PROJECTS > Songs of All Other Birds

Songs of All Other Birds is a four-part series, the first volume of which, Snakes, was released June 11, 2020. It is available for purchase through the Shop button on this website. It is also available on Amazon and at McIntyre's Books in Fearrington Village, NC, and it will soon be available at The Regulator Bookshop in Durham.

The project is series of linked experimental novels which combine text, image and design elements. The series has two narrators, signalled by different fonts and layout. Hanna Zielinski tells a more straight-forward fictional story, of a woman in an unhappy marriage who is unfaithful to her husband while working as a Russian translator at a Soviet-American joint-venture conference. The other narration is from an unnamed framing story-teller "N.,"who is both a neighbor to Hanna and oddly omniscient, and who deploys other texts, images and quotes in her efforts to untangle both her own and Hanna’s story. She includes pages from a diary she kept as a child, and from a journal she is keeping in the present, in which her husband Alan and daughter Elizabeth figure prominently. N. is a graduate student whose dissertation is eluding her.
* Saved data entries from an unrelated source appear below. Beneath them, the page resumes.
Calculated properties

We ran PBE on monoclinic Cs2HfTe3 (C2/c) (NSP calculation) and found that its average volume per atom is 46.6 Å3/atom.
When tetragonal MgMn2O4 is calculated with r²SCAN, the average volume per atom is 10.8 Å3/atom. In experiments on MgMn2O4 (I41/amd), the volume is 10.88 Å³/atom (diffraction).
When monoclinic Ba4Nb2O9 (Cm) is calculated with r²SCAN, the average volume per atom is 17.4 Å3/atom.
We ran r²SCAN on rock-salt LaTe (Fm-3m) and found that its average volume per atom is 34.2 Å3/atom. In experiments on it, the volume is 33.11 Å³/atom (diffraction).
We ran PBE on hexagonal ZrNiGe (P6_3mc) and found that its average volume per atom is 16.1 Å3/atom.
We ran PBE on tetragonal BaAl2Te4 (P4/nbm) and found that its average volume per atom is 36.3 Å3/atom. Experiment gives it a volume of 34.77 Å³/atom (diffraction).
When KTiO2F (P4/mmm) is calculated with r²SCAN, the average volume per atom is 12.2 Å3/atom.
When rhombohedral SnGeTe2 (R3m) is calculated with r2SCAN+rVV10, the average volume per atom is 29.5 Å3/atom.
When rhombohedral Hg4MnSe5 (R3m) is calculated with r2SCAN+rVV10, the average volume per atom is 28.1 Å3/atom.
We ran r2SCAN+rVV10 on Cu2ZnTcO6 (P-1) and found that its average volume per atom is 11.2 Å3/atom.
When defect chalcopyrite CdAl2Se4 (I-4) is calculated with r2SCAN+rVV10, the average volume per atom is 25.5 Å3/atom. When it is measured, the volume is 25.20 Å³/atom (diffraction).
When triclinic Cs9Ni8O17 (P-1) is calculated with r²SCAN, the average volume per atom is 22.4 Å3/atom.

Simulation summary

HSE06 predicts that an Ag_Si-H_i pair in diamond cubic Si (charge +1, spin 1/2, about C1 symmetry, nucleus: Si with 4 Si at 2.35 to 2.36 Å, 3.74 Å from the atom with the most spin) has a Voronoi atomic spin population ρ of 0.031 electrons, a PAW-sphere s spin population of the atom of 0.002 electrons, a spin-up minus spin-down p occupation in the atom's PAW sphere of 0.013 electrons and a Nd↑ − Nd↓ in the atom's PAW sphere of 0.001 electrons. r2SCAN on HSE06 geometries gives the C_Si defect in beta-Si3N4 (charge -1, spin 1/2, about C1 symmetry, nucleus: Si with 4 N at 1.72 to 1.74 Å, 2.52 Å from the atom with the most spin) (remark: this charge is never the stable one) a Voronoi atomic spin population ρ of 0.034 electrons. r2SCAN on HSE06 geometries predicts that the Cu_i defect in monoclinic HfO2 (space group P21/c, #14) (charge 0, spin 1/2, about C1 symmetry, nucleus: Cu with 4 O at 1.95 to 2.37 Å and 4 Hf at 2.57 to 2.74 Å, part of the defect and with the most spin) (remark: this charge is never the stable one) has a Voronoi atomic spin population ρ of 0.266 electrons. HSE06 gives Y on Si's site in alpha-quartz SiO2 (space group P3221) (charge +1, spin 1, about C1 symmetry, nucleus: Si with 4 O at 1.59 to 1.67 Å, 3.94 Å from the atom with the most spin) (remark: a lower, rearranged state exists) a Voronoi atomic spin population ρ of -0.008 electrons, a PAW-sphere s spin population of the atom of -0.004 electrons, a spin-up minus spin-down p occupation in the atom's PAW sphere of -0.010 electrons and a Nd↑ − Nd↓ in the atom's PAW sphere of 0.002 electrons. PBEsol on HSE06 geometries predicts that a H_i-H_i pair in 4H-SiC (4H polytype, charge -1, spin 1/2, about C1 symmetry, nucleus: Si with 4 C at 1.89 to 1.90 Å and 1 H at 1.90 Å, 1.9 Å from the atom with the most spin) (remark: this charge is never the stable one) has a Voronoi atomic spin population ρ of 0.021 electrons.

Calculated properties

Within PBEsol+SOC, Pu4LuCo3 [I4/mcm] is found to have a magnetic moment per atom of 2.19 Bohr magnetons per atom.
ZnGa2SSe3 [P1] was studied in PET-OMat-S+D3(BJ) (machine-learned potential), where its formation energy from the elements equals -0.67 eV per atom.
LaPtGaO6 [P312] was studied in MACE-MPA-0 (machine-learned potential), where its lowest zone-centre optic mode frequency (negative when imaginary) equals 103.0 1/cm.
Within EAM (force field), Fe7Pt [I4/mmm] is found to have a bulk modulus K of 204 GPa.
Within MS0, CaK2Se2 [P-3m1] (ε_biax = +0.8% in the (10-10) plane) is found to have an average electron effective mass of 0.30 m0.
Within rev-vdW-DF2, CrFCl2 [Immm] (ε_biax = +2% in the (001) plane) is found to have a volume per atom of 19.1 Å^3/atom.
MoCu8 [I4/mmm] was studied in DFT-PBEsol, where its volume per atom equals 12.1 Å^3/atom.
Within DFT-PBEsol, Sc5Ag4In [P4/mmm] (+2.25% biaxial strain in the (001) plane, other dimensions held) is found to have an average DOS within approximately ±0.2 eV of the Fermi level of 0.887 states/eV per atom, a strain energy E_s of 11.10 meV per atom and a mean in-plane stress σ_∥ (positive = tensile) of 3.909 GPa.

The juxtapositions of disparate material, along with the patterns and linkages produced by both narrators' experiences and preoccupations, attempt to represent the contradictory emotions and full experience of the protagonists as they slip and slide through their lives. One of the project's conceits is that any material that is translated into English is given in its original language as well, adding to the interest and complexity of the pages. The novel is a different vehicle than N's failed dissertation, but is relatedly interested in a critical/philosophical/artistic quest to find a way through the dark woods and thickets of mid-life.

The working titles of the three other series volumes are Traverse (volume 2), Seaweed (volume 3) and the Appendix (volume 4), Cabinet of Curiosities.

Note: this project was originally titled Chicago: a commonplace novel, and an except from an earlier version was published in the online journal Blackbird in 2007.